When did Charlotte Brontë begin writing Jane Eyre?

Charlotte Brontë began writing Jane Eyre in Manchester during the summer of 1845. She drew directly from her own childhood trauma and family history to create the early sequences of the novel.

Where was Lowood School based on in real life?

Lowood School mirrors the Clergy Daughters School at Cowan Bridge near Tunstall, Lancashire. The character Mr Brocklehurst was based on Rev William Carus Wilson who ran the actual institution where Charlotte's sisters Elizabeth and Maria died of consumption due to terrible conditions.

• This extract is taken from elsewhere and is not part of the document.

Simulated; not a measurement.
{"series": "Ti in place of Si at the grain boundaries of TiSi2 (C54)", "what_changes": "the boundary", "about": "These values are gathered from the members' own records, and the series may have further members that aren't given here. A pair of members is compared in the methods that have both. The methods disagree on it if two put it in opposite orders, each by more than any stated margin, and it's otherwise too close to tell if one is within that margin. Signs are counted likewise. A percentage is null where the mean size is within the margin. Agreement between methods doesn't show that they're right.", "quantities": [{"quantity": "segregation energy, in eV: the guest's lowest form at the boundary less its lowest in the bulk, so negative where it's bound", "methods_and_checks": ["r²SCAN relaxations, from a learned potential's search, with the other methods as single points on those structures, scaled to their own lattices. They're at 0 K, with one guest in a small periodic cell. A guest is kept to its named sort of site, in the bulk too, though it may prefer another. In our tests on 6 cases in conducting compounds, twice the area moved the lowest segregation energy by 0.03 eV on average (3% of the mean size, and at most 0.05 eV), and the change in the work of separation by 0.02 eV on average (2% of the mean size, and at most 0.03 eV). Harder searches on other potentials found a form over 0.05 eV lower, in the bulk or at the boundary, in 1 of 20 random cases, and on the faces in 1 of 20. The wider cells were of NiAl, RuAl and TiN, the searches were in those, ZrN and TaN, and neither had a silicide or an antisite. Too few measurements could be compared to pass or fail our segregation energies in conducting compounds. Against the only one, a loosely measured free energy in NiAl, r²SCAN bound the guest too strongly, by 438% of the measured size."], "members": [{"member": "(011) twin boundary", "r²SCAN": -0.08, "PBEsol": -0.12, "RPBE": -0.12}, {"member": "(101) twin boundary", "r²SCAN": -0.68, "PBEsol": -0.64, "RPBE": -0.6}, {"member": "(131) twin boundary", "r²SCAN": -0.99, "PBEsol": -0.97, "RPBE": -0.91}, {"member": "(113) twin boundary", "r²SCAN": -1.84, "PBEsol": -1.79, "RPBE": -1.69}], "agreement": {"margin": 0.05, "all methods": {"on_each_member's_sign": {"agree": 4, "disagree": 0}, "on_each_pair's_order": {"agree": 6, "disagree": 0}}, "PBEsol against r²SCAN": {"on_each_member's_sign": {"agree": 4, "disagree": 0}, "on_each_pair's_order": {"agree": 6, "disagree": 0}, "mean_difference": 0.0175, "mean_absolute_difference_as_percent_of_the_mean_size": 4.2, "mean_absolute_difference_in_changes_between_members_as_percent_of_their_mean_size": 5.2}, "RPBE against r²SCAN": {"on_each_member's_sign": {"agree": 4, "disagree": 0}, "on_each_pair's_order": {"agree": 6, "disagree": 0}, "mean_difference": 0.0675, "mean_absolute_difference_as_percent_of_the_mean_size": 9.7, "mean_absolute_difference_in_changes_between_members_as_percent_of_their_mean_size": 10.2}}}, {"quantity": "change in the ideal work of separation, in eV for each guest, when the boundary is parted into two free faces, with the guest in its lowest form on or just under either face", "methods_and_checks": ["r²SCAN relaxations, from a learned potential's search, with the other methods as single points on those structures, scaled to their own lattices. They're at 0 K, with one guest in a small periodic cell. A guest is kept to its named sort of site, in the bulk too, though it may prefer another. In our tests on 6 cases in conducting compounds, twice the area moved the lowest segregation energy by 0.03 eV on average (3% of the mean size, and at most 0.05 eV), and the change in the work of separation by 0.02 eV on average (2% of the mean size, and at most 0.03 eV). Harder searches on other potentials found a form over 0.05 eV lower, in the bulk or at the boundary, in 1 of 20 random cases, and on the faces in 1 of 20. The wider cells were of NiAl, RuAl and TiN, the searches were in those, ZrN and TaN, and neither had a silicide or an antisite. Too few measurements could be compared to pass or fail our changes to cohesion in conducting compounds. r²SCAN had the right sign for 0 of 2 guests that mechanical tests find to strengthen NiAl's boundaries, or for 2 of 2 with the guest left where the cut finds it. No other compound was checked."], "members": [{"member": "(011) twin boundary", "note": "Relaxed again without the guest, the host of the lowest form on the faces ends in another form, 0.21 eV below the clean parted cell in r²SCAN. The guest's energies there count from that host. If it takes that form only once the guest has gone, they're too high by as much.", "r²SCAN": -0.9, "PBEsol": -0.91, "RPBE": -0.77}, {"member": "(101) twin boundary", "note": "The host's moves on the faces count from a stored cell, which moves by up to 0.6 Å with no guest. In r²SCAN, on the faces, the cell without the guest is magnetic, which may be an artefact.", "r²SCAN": -0.79, "PBEsol": -0.85, "RPBE": -0.74}, {"member": "(131) twin boundary", "r²SCAN": -0.05, "PBEsol": 0.01, "RPBE": -0.04}, {"member": "(113) twin boundary", "note": "In r²SCAN the parted cell without a guest has another form that is 0.10 J/m² lower, or 4% of the clean work of separation. So its faces are metastable, and the value of a guest that disturbs them is unsure by up to about 0.4 eV.", "r²SCAN": -0.42, "PBEsol": -0.18, "RPBE": -0.25}], "agreement": {"margin": 0.05, "all methods": {"on_each_member's_sign": {"agree": 3, "disagree": 0, "too_close_to_tell": 1}, "on_each_pair's_order": {"agree": 5, "disagree": 0, "too_close_to_tell": 1}}, "PBEsol against r²SCAN": {"on_each_member's_sign": {"agree": 3, "disagree": 0, "too_close_to_tell": 1}, "on_each_pair's_order": {"agree": 6, "disagree": 0}, "mean_difference": 0.0575, "mean_absolute_difference_as_percent_of_the_mean_size": 17.1, "mean_absolute_difference_in_changes_between_members_as_percent_of_their_mean_size": 33.2}, "RPBE against r²SCAN": {"on_each_member's_sign": {"agree": 3, "disagree": 0, "too_close_to_tell": 1}, "on_each_pair's_order": {"agree": 5, "disagree": 0, "too_close_to_tell": 1}, "mean_difference": 0.09, "mean_absolute_difference_as_percent_of_the_mean_size": 16.7, "mean_absolute_difference_in_changes_between_members_as_percent_of_their_mean_size": 19.2}}}]}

How much money does Jane inherit from Uncle John Eyre?

Jane inherits twenty thousand pounds from Uncle John Eyre after St John Rivers rescues her at Moor House. She shares this sum equally with Diana and Mary Rivers to gain financial independence.

Who reviewed Jane Eyre as an anti-Christian composition in 1848?

Elizabeth Rigby reviewed Jane Eyre in The Quarterly Review in 1848 and called it pre-eminently an anti-Christian composition. She declared that the tone of mind and thought which wrote Jane Eyre fostered Chartism and rebellion at home.

When did Jean Rhys publish Wide Sargasso Sea?

Jean Rhys published Wide Sargasso Sea in 1966 and won the WH Smith Literary Award the following year. Her novel reimagines Bertha Antoinetta Mason as a Creole woman from Dominica who marries Mr Rochester under mistaken assumptions about each other.